## Exercise details:
Gather all lines in the records below that include the word "center".

## Information provided:
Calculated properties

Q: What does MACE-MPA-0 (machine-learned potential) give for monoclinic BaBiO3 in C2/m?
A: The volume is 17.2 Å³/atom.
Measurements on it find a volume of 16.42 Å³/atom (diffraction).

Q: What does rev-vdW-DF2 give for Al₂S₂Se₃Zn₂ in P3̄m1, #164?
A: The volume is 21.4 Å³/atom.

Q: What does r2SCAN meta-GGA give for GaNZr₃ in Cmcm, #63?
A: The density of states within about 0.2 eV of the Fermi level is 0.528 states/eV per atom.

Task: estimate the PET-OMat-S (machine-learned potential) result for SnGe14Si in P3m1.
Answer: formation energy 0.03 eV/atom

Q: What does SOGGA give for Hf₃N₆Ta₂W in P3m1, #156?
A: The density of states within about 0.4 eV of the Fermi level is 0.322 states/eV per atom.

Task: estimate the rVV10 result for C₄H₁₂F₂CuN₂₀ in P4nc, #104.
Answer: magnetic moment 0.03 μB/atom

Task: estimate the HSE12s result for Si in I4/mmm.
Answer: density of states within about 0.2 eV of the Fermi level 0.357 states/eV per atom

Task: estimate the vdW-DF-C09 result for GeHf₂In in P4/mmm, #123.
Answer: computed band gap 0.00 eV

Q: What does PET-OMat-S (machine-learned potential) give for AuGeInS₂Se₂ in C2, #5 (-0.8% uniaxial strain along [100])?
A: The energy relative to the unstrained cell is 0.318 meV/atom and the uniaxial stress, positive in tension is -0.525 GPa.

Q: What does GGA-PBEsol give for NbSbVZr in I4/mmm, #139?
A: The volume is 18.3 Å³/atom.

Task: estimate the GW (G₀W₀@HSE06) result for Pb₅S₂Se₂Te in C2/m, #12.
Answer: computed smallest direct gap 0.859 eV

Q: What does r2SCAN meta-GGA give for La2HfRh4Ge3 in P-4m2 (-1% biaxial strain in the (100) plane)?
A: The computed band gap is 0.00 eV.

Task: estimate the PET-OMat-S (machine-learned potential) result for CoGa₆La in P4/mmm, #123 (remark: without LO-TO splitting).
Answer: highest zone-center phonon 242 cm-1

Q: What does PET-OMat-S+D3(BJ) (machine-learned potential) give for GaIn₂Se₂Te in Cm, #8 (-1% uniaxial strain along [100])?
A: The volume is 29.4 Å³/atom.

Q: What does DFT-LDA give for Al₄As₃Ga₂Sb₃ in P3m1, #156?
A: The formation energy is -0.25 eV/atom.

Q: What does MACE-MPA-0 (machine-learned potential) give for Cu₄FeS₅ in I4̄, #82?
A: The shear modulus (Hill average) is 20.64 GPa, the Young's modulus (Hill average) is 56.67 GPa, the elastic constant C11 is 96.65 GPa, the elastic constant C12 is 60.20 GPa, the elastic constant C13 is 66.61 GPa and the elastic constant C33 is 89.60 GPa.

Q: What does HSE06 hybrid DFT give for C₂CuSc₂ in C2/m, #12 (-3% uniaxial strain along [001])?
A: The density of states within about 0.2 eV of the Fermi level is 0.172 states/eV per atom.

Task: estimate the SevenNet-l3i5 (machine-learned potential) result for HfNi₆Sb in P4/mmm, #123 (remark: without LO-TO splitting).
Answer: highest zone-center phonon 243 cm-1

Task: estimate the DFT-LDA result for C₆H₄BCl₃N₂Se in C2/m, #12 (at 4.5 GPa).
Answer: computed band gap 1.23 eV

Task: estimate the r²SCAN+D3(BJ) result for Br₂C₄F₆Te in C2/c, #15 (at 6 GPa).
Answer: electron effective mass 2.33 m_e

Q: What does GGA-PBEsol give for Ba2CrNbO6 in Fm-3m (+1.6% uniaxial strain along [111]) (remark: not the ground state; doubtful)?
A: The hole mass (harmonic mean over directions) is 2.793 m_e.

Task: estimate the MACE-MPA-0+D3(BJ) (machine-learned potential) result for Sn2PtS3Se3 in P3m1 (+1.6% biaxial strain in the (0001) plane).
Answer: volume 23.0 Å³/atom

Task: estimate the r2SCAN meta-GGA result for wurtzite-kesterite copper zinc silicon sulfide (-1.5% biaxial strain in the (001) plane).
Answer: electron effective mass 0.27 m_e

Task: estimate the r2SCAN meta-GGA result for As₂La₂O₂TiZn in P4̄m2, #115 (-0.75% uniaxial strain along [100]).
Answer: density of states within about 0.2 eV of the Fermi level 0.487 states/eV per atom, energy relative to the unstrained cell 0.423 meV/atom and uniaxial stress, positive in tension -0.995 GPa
...
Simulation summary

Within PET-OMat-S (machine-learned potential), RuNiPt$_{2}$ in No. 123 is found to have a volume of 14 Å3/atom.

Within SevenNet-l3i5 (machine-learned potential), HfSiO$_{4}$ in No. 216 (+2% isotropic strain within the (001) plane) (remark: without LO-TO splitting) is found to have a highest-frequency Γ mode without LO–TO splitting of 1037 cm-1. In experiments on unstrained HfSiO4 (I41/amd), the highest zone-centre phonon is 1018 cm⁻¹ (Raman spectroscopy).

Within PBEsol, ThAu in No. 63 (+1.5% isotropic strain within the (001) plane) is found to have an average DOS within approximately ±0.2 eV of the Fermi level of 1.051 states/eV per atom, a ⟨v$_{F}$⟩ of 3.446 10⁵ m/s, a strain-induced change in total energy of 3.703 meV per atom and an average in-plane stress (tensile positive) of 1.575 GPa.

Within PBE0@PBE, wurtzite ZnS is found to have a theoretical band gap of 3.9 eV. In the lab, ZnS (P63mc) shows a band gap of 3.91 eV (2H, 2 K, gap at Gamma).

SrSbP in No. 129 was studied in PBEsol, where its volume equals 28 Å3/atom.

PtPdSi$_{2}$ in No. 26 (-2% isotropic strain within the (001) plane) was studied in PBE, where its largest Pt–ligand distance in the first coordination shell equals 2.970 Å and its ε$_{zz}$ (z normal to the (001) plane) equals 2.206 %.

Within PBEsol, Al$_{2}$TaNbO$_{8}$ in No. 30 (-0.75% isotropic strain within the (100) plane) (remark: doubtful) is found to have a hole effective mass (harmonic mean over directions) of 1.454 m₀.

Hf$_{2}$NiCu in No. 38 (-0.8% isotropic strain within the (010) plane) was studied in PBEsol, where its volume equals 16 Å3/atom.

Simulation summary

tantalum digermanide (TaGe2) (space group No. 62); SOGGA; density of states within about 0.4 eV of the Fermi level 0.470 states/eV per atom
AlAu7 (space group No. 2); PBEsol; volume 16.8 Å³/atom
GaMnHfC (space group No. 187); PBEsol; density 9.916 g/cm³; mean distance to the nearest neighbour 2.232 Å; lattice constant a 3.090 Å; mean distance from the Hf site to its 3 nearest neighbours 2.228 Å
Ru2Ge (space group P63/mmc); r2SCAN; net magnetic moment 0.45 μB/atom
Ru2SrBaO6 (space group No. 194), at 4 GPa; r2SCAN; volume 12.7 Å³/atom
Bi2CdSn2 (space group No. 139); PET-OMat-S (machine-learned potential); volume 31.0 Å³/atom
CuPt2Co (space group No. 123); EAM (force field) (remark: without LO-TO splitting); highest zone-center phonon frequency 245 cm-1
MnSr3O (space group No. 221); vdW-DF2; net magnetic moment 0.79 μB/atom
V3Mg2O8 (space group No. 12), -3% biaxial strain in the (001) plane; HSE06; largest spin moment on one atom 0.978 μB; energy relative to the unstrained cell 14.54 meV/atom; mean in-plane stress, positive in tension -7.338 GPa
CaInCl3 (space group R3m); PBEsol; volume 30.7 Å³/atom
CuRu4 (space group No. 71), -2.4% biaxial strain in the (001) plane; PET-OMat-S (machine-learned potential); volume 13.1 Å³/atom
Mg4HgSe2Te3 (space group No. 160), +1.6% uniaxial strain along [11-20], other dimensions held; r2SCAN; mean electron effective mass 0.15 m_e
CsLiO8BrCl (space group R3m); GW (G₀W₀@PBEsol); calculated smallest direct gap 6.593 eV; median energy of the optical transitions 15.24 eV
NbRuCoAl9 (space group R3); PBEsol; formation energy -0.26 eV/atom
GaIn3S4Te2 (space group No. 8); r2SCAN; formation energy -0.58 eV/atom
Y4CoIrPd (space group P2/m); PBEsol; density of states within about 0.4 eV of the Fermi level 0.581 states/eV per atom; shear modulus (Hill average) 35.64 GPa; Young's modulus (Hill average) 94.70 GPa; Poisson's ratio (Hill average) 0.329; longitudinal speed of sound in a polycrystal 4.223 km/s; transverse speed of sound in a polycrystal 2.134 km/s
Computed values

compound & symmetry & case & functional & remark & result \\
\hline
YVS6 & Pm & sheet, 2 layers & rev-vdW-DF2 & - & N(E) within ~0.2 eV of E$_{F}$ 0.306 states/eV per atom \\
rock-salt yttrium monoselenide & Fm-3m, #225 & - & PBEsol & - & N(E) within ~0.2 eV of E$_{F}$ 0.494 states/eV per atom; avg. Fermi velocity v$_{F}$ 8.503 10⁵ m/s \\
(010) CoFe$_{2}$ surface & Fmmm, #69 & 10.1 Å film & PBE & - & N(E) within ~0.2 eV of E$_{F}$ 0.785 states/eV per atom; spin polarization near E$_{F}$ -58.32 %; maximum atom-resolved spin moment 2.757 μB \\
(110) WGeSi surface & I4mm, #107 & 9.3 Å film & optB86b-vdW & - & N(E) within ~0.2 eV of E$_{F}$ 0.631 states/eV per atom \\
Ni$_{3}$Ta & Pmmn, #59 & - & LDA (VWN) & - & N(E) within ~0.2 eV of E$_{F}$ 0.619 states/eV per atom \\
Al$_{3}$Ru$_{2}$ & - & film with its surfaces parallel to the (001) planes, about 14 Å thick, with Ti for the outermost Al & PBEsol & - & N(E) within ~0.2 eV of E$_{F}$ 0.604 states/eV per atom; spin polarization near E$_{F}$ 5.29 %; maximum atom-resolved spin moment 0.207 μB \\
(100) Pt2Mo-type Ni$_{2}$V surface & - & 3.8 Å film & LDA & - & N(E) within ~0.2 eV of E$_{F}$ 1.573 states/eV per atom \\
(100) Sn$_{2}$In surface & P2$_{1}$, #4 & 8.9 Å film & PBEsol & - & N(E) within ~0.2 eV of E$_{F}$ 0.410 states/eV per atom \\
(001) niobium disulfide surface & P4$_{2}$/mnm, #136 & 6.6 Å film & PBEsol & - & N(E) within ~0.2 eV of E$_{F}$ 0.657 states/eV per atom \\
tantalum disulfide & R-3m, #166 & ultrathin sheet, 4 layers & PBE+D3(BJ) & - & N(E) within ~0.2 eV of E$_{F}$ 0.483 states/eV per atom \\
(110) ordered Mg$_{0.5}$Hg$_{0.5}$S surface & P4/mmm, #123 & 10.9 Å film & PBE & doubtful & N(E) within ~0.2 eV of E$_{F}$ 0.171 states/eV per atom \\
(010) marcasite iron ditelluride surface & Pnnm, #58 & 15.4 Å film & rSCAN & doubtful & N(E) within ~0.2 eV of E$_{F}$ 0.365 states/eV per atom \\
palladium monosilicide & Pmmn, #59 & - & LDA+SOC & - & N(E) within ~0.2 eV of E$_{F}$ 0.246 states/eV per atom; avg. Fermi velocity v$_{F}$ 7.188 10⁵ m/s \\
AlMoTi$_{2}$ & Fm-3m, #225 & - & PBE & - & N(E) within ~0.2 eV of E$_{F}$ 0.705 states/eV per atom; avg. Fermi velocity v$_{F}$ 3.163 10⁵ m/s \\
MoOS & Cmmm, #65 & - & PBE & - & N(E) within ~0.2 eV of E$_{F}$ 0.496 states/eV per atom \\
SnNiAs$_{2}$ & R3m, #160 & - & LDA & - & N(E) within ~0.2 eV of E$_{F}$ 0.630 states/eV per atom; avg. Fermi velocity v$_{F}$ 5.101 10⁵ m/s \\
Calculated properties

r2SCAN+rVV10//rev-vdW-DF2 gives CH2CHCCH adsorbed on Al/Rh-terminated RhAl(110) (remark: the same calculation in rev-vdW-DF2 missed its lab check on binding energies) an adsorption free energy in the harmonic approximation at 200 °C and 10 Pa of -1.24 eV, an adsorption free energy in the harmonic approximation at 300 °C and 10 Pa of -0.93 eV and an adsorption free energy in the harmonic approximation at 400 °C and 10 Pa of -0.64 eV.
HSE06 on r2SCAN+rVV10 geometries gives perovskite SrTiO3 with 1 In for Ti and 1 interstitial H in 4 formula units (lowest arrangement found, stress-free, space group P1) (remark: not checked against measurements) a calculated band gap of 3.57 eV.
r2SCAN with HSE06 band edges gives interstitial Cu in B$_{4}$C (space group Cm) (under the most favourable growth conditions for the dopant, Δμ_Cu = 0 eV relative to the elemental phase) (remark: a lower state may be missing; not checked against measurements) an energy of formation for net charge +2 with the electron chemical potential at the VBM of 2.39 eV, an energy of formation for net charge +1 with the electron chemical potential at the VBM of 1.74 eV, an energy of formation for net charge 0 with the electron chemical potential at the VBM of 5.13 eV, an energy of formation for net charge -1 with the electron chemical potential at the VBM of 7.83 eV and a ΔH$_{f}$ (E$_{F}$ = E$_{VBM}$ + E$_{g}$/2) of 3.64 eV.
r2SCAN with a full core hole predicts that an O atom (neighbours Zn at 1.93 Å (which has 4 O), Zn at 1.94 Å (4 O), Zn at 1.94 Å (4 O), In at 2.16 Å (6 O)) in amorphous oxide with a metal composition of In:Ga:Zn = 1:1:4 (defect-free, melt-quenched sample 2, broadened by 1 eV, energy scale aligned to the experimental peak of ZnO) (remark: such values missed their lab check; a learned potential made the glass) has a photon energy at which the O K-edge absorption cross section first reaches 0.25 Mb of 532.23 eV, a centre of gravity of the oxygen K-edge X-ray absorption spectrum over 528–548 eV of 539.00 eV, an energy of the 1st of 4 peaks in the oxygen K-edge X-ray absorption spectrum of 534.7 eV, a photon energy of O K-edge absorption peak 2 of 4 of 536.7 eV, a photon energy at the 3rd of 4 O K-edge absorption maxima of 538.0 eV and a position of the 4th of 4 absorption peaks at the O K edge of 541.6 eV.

## Reply to the exercise:
Answer: highest zone-center phonon 242 cm-1
Answer: highest zone-center phonon 243 cm-1
CuPt2Co (space group No. 123); EAM (force field) (remark: without LO-TO splitting); highest zone-center phonon frequency 245 cm-1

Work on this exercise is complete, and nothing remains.